Cleaner Skies, But How?

Take a deep breath. The Environmental Protection Agency is about to issue a controversial rule for the nation's dirtiest power plants, forcing a new nose-wrinkling debate over how to further clean up America's skies.

A little background first:

Three times Congress has passed measures (1970, 1977, 1990) that impose ever-tougher air-quality standards on new fossil-fuel power plants, while allowing pre-1970 plants to slip through a smokestack-size loophole.

One reason for this new-old distinction is that lawmakers balk at forcing higher electricity prices on utility customers - especially fixed- income elderly - even if the benefits of cleaner air are obvious. Higher rates would be needed to pay for installing expensive scrubbers and other pollution-control technology at aging plants, especially dozens of coal-fired electric power plants in the Midwest.

Congress, however, left it up to the EPA to make a regulatory distinction in deciding if a plant has made "major modifications" that would trigger a retrofitting of plants with antipollution equipment, or if it had simply done "routine maintenance."

This ambiguity has given the power industry a perverse choice. It could either spend billions on new technology and raise electric rates, or find creative ways to extend the life of their power generators by "routine maintenance" without crossing the law's vague threshold.

The latter has prevailed. As a result, the older plants - nearly 80 percent of the coal-fired ones are almost 30 years old - remain the major source of the most harmful effluents.
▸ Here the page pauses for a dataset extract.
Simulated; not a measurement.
{"formula": "YPdAgSi2", "space_group": "I-4m2", "property": "optical response and colour of a metal", "method": {"name": "r²SCAN", "program": "our DFT code", "known_error": "In our tests on 21 metals, its reflectance near 633 nm missed the measured one by 4 percentage points in the median, but by 19 to 28 in copper, TiN and AuAl₂, and in an earlier test by 38 in VN."}, "notes": ["The spectrum is that of independent particles, without local fields or spin–orbit coupling. The free electrons' damping isn't calculated, but taken as 0.1 eV. The transitions between bands are smeared by 0.1 eV, and their lifetimes, which would smooth peaks and dips, are left out.", "A reflectance is a flat surface's at normal incidence, and the colour is that of its mirror reflection in daylight. They and ε are means over polarisations. The film is free-standing and has that mean ε, and the sunlight is AM1.5G. The sphere is far smaller than the wavelength, and a value for a range is a mean over photon energy.", "r²SCAN puts the filled d bands of Ag too high, so any transitions from them begin too low, in a true metal by some tenths of an eV.", "The lowest plasmon is taken as the first energy at which ε₁ rises through zero with an ε₂ under 2, or under 5 if that zero is sharp. The strongest peak of energy loss can lie far higher. Over 8 eV ε₁ often grazes zero, so the plasmon can be many eV wide, and another zero could have counted. Its energy hasn't been tested against measurement."], "values": {"unscreened_plasma_energy_of_free_electrons_eV": 5.36, "least_unscreened_plasma_energy_over_polarisations_eV": 4.84, "polarisation_of_plasmon_and_onset": "along c", "lowest_plasmon_eV": 15.24, "interband_onset_eV": null, "reflectance_percent": {"450 nm": 41, "550 nm": 44, "633 nm": 51, "650 nm": 51}, "permittivity_at_633_nm": {"ε1": -1.9, "ε2": 14}, "interband_ε2": {"0.5 eV": 15, "0.75 eV": 27, "1 eV": 23, "1.25 eV": 18, "1.5 eV": 15, "2 eV": 13, "3 eV": 10, "5 eV": 8.0}, "plasmonic_quality_−ε1/ε2_at_633_nm": 0.13, "colour_CIELAB": {"L*": 73, "a*": 4, "b*": 5, "C*": 7}, "sunlight_absorbed_by_an_opaque_piece_percent": 45, "daylight_through_a_10_nm_film_percent": 37, "width_of_hyperbolic_range_eV": 0.0, "absorption_of_a_small_sphere_in_water_um2_per_um3": {"400 to 700 nm": 20, "700 to 1350 nm": 7.4}, "mean_interband_ε2_from_800_to_2500_nm": 21}, "structure": {"cell": {"a": 4.12, "c": 10.359}, "sites": [["Y", "2a", 0, 0, 0], ["Pd", "2c", 0, 0.5, 0.25], ["Ag", "2d", 0, 0.5, 0.75], ["Si", "4e", 0, 0, 0.3891]], "relaxed_in": "r²SCAN", "starting_structure": "a calculated one from the Open Quantum Materials Database"}, "ground_state": {"method": "r²SCAN", "program": "our DFT code", "energy_above_hull_meV_per_atom": 22, "magnetic_order": "none"}, "repeats": [{"of": "a metal's optical spectrum", "report": ["Where the record gives no value, any figure that this repeat has for it isn't a value either.", "Optical spectrum by independent particles, in VASP with r²SCAN, on the structure that r²SCAN relaxed in our DFT code, without local fields or spin–orbit coupling. It takes from our DFT code what the highest bands add to ε₁. The free electrons' damping isn't calculated, but taken as 0.1 eV. VASP smears the transitions by 0.19 eV, against 0.1 in our DFT code, so more of the lowest ones' absorption can show at 0.5 eV.", "The free electrons' plasma energy is 5.32 eV (4.8 across c and 6.2 along c). The plasmon is given for light polarised along c, where the crystal conducts best. That polarisation's ε₁ first rises through zero at 2.47 eV, but with an ε₂ of 9.6 that is too damped to count as a plasmon. The lowest zero that is sharp, or has little loss, is the plasmon at 15.18 eV.", "The transitions between bands give a mean ε₂ of 16 at 0.5 eV, 23 at 1 eV, 13 at 2 eV, 11 at 3 eV and 8.0 at 5 eV. Up to 8 eV, it has a peak of 26 at 0.9 eV. For light polarised along c, their ε₂ is already over 1 at 0.3 eV, the lowest energy that is looked at, so no onset is given. A clear window, in which it stays under 1 just above the plasmon, is looked for only where the plasmon lies under 5 eV.", "At 633 nm (1.96 eV) the mean ε is −1.6 + 14i, so that −ε₁/ε₂ is 0.11, and a flat surface reflects 50%, as a mean over polarisations.", "It reflects 40% at 450 nm, 44% at 550 nm and 50% at 650 nm. In daylight that is a lightness L* of 73, with a* = 4 (red is positive and green negative) and b* = 5 (yellow is positive and blue negative), for a chroma of 7.", "An opaque piece absorbs 45% of sunlight (AM1.5G), and a free film 10 nm thick, with its ε averaged over directions, would pass 37% of daylight.", "A sphere of it in water, far smaller than the wavelength, has a cross-section for absorption, in μm² for each μm³, of 20 from 400 to 700 nm and 7.4 from 700 to 1350 nm, as means over photon energy. It has no strong, clear peak between 0.5 and 5 eV, but rises to 54 by 5 eV. The sphere's plasmon needs ε₁ near −3.5 and a small ε₂.", "From 800 to 2500 nm the transitions between bands give a mean ε₂ of 20. Within that range their ε₂ is 16 at 0.5 eV, 24 at 0.75 eV, 23 at 1 eV, 18 at 1.25 eV and 15 at 1.5 eV.", "From 4.45 eV to 4.88 eV, ε₁ is negative for one polarisation and positive for another, and that is the widest of several such stretches. But to count as hyperbolic it has to be larger in size than ε₂ in both, and no such range is 0.05 eV wide. Within that stretch it comes nearest at 4.68 eV, where ε is −0.34 + 8.3i across c and 1.3 + 9.2i along c.", "These values are from the mean of the spectra on several k-meshes, whose plasma energies are 5.3, 5.3 and 5.4 eV."]}], "notes_on_the_results": {"notes": ["The free electrons' plasma energy is 5.36 eV (4.8 across c and 6.3 along c). The plasmon is given for light polarised along c, where the crystal conducts best. That polarisation's ε₁ first rises through zero at 2.55 eV, but with an ε₂ of 9.4 that is too damped to count as a plasmon. The lowest zero that is sharp, or has little loss, is the plasmon at 15.24 eV.", "Up to 8 eV, the mean ε₂ of the transitions between bands has a local peak of 31 at 0.8 eV. For light polarised along c, the ε₂ of the transitions between bands is already over 1 at 0.3 eV, the lowest energy that is looked at, so no onset is given. A clear window, in which it stays under 1 just above the plasmon, is looked for only where the plasmon lies under 5 eV.", "The absorption of a small sphere of it in water has no strong, clear peak between 0.5 and 5 eV, but rises to 55 μm² per μm³ by 5 eV. The sphere's plasmon needs ε₁ near −3.5 and a small ε₂.", "From 4.39 eV to 4.91 eV, ε₁ is negative for one polarisation and positive for another, and that is the widest of several such stretches. But to count as hyperbolic it has to be larger in size than ε₂ in both, and no such range is 0.05 eV wide. Within that stretch it comes nearest at 4.56 eV, where ε is −0.52 + 8.7i across c and 1.9 + 9.2i along c."]}, "run_times": {"this_property": ["Our DFT code, r²SCAN single point with independent-particle optics (5 atoms, 864 k-points, 66 bands, k·p interpolation between the k-points): 53 s on 4 vCPUs (AMD EPYC)."]}}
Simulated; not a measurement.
{"formula": "FrReBr6", "space_group": "C2/c", "property": "relaxed structure and formation energy", "method": {"name": "r²SCAN+rVV10", "program": "dft", "known_error": "On compounds with a large volume per atom in our tests, it missed measured formation enthalpies by 0.06 eV per atom and volumes by 1.7% on average."}, "notes": ["A learned potential took the relaxation's first steps, and DFT finished it. No distortion of lower symmetry was looked for, except any that an order of spins or orbitals brings, so the crystal may be unstable against one.", "The values with spin–orbit coupling rest on a further run, with no atom moved and the spins started along c. All the others leave it out.", "The hull is built from a list of measured and predicted phases of these elements, in the same method. Most of those were relaxed by a learned potential and then loosely by DFT, which in a few left the potential's cell as it was.", "The states at the Fermi level are averaged over about 0.1 eV.", "A label such as Br1 counts that element's sites, in the structure's order.", "The formation energy is relative to bcc Fr (a calculated form, as the solid has never been made), hcp Re and solid Br₂.", "Our list of phases has no other structure of this formula, so none was compared.", "Nearly all the compounds of Fr from which the hull is built are copies of like elements' compounds, so a missing competing phase is likelier than usual.", "Francium has no stable isotope, so this crystal is radioactive.", "Without a U, r²SCAN+rVV10 can turn an insulating oxide or halide with moments into a metal.", "The magnetic orders were compared without spin–orbit coupling, which is strong on Re, and can change which is lowest.", "r²SCAN+rVV10 can give a metal moments that are too large, or that the real one lacks, and can choose the wrong order."], "values": {"formation_energy_eV_per_atom": -0.823, "energy_above_hull_meV_per_atom": 13, "band_gap_eV": 0.0, "states_at_fermi_level_per_eV_per_atom": 0.55, "unenhanced_sommerfeld_coefficient_mJ_per_K2_per_mol_of_atoms": 1.29, "density_g_per_cm3": 5.8, "volume_Å3_per_atom": 31.8, "magnetic_order": "ferromagnetic", "kind_of_order_is_decided_in_this_method": true, "net_moment_μB_per_formula_unit": 2.0, "formation_energy_with_spin_orbit_eV_per_atom": -0.819, "band_gap_with_spin_orbit_eV": 0.0, "states_at_fermi_level_with_spin_orbit_per_eV_per_atom": 0.53, "dimensions_of_bonding": 3, "is_polar": false, "nearest_neighbours_Å": {"Re–Br": 2.48, "Fr–Br": 3.7}, "neighbours": {"Fr": "12 Br at 3.70 to 3.81 Å [FrBr₁₂ anticuboctahedron]", "Re": "6 Br (4 at 2.48 and 2 at 2.49 Å) [ReBr₆ octahedron]", "Br1": "1 Re at 2.48 Å and 2 Fr at 3.76 and 3.81 Å", "Br2": "1 Re at 2.48 Å and 2 Fr at 3.77 and 3.81 Å", "Br3": "1 Re at 2.49 Å and 2 Fr at 3.70 and 3.72 Å"}, "lowest_mixture_of_other_formulas": [{"formula": "Fr2ReBr6", "space_group": "Fm-3m", "share_of_atoms": 0.562, "formation_energy_eV_per_atom": -1.248, "structure_is_by_analogy": true}, {"formula": "ReBr5", "space_group": "P-1", "share_of_atoms": 0.375, "formation_energy_eV_per_atom": -0.356, "structure_is_from": "OQMD"}, {"formula": "Br2", "share_of_atoms": 0.062}], "energy_above_that_mixture_meV_per_atom": 13}, "structure": {"cell": {"a": 12.437, "b": 6.487, "c": 12.871, "beta": 101.55}, "sites": [["Fr", "4e", 0, 0.1013, 0.25], ["Re", "4c", 0.25, 0.25, 0], ["Br", "8f", 0.0755, 0.3939, 0.898], ["Br", "8f", 0.1518, 0.0648, 0.5379], ["Br", "8f", 0.2127, 0.4186, 0.1629]], "relaxed_in": "r²SCAN+rVV10", "before_relaxation": {"source": "a guess, made by putting other elements into another crystal's structure, with its cell estimated from like compounds, by learned potentials and a fit to DFT's volumes", "space_group": "C2/c", "cell": {"a": 12.435, "b": 6.653, "c": 12.91, "beta": 102.55}, "sites": [["Fr", "4e", 0, 0.0962, 0.25], ["Re", "4c", 0.25, 0.25, 0], ["Br", "8f", 0.0726, 0.396, 0.9013], ["Br", "8f", 0.1529, 0.0612, 0.5341], ["Br", "8f", 0.2177, 0.401, 0.1678]]}}, "notes_on_the_results": {"notes": ["The relaxed crystal is itself among the listed phases, one built by analogy with a form of CsReBr₆."]}, "run_times": {"relaxation_and_ground_state": ["The learned potential PET-MAD, first guess at the structure, which DFT may not use (16 atoms): 11 s on 4 vCPUs (AMD EPYC).", "r²SCAN+rVV10 single point, 19 runs: from 16 s (16 atoms, 50 k-points, light settings) to 4.1 min (32 atoms, 24 k-points, spin-polarised, light settings) on 16 vCPUs, summing to 33 min.", "r²SCAN+rVV10 relaxation (16 atoms, 72 k-points, spin-polarised, 6 steps): 8.1 min on 16 vCPUs (Intel Xeon).", "r²SCAN+rVV10 single point with band energies, 3 runs (16 atoms, 192 k-points, spin-polarised): from 2.2 min (bands at 11 k-points) to 3.6 min (bands at 117 k-points) on 16 vCPUs (Intel Xeon), summing to 8.5 min.", "r²SCAN+rVV10 single point with density of states (16 atoms, 50 k-points, 400-point k-mesh for the density of states, spin-polarised): 2.5 min on 16 vCPUs (Intel Xeon).", "r²SCAN+rVV10+SOC single point with density of states (16 atoms, 50 k-points, 400-point k-mesh for the density of states): 9.2 min on 16 vCPUs (Intel Xeon).", "Together these used 16 vCPU-hours."]}}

This "grandfathering" approach has opened a floodgate of lawsuits. This month, a federal judge in Ohio ruled for the first time against a utility for not installing antipollution equipment after it upgraded a coal-fired plant. Such litigation has created confusion in the industry, and worked against the steady progress in cleaning up America's skies.

Since Congress has failed to clarify the law for the EPA, the agency has decided to issue a new rule that provides some certainty with a hard number. It's expected to rule that any plant upgrade whose costs exceed 20 percent of the cost of replacing all essential equipment would need to install pollution technology. In the regulatory world, a 20 percent threshold for enforcement is common, helping avoid a legal obligation to pay for "taking" of private property.

The effect of such a rule could be to end many of the lawsuits and give plant operators more clarity on when they will need to comply.

At the same time, the EPA and the Bush administration are asking Congress to pass a bill called "Clear Skies" that would lessen such an awkward regulation and create a market-based approach to meeting national air standards. Companies could earn credits for outperforming air standards, and then sell those credits to companies that are failing.

Such a system has already worked to cut pollutants that cause acid rain from power-plant emissions. The EPA claims this measure would cut emissions by 70 percent within 15 years, and not raise electric rates.

The bill, however, fails to deal with carbon dioxide emissions, which are linked to climate change, while doubts about the bill's mandatory targets on pollution caps have left it languishing in Congress. Many lawmakers prefer the current system of EPA regulation.

The burden of finding a better way to clean up the nation's dirtiest smokestacks falls back on Congress and its willingness to level with Americans on how much the nation can afford to pay for cleaner air. Let's not hinder the progress made so far.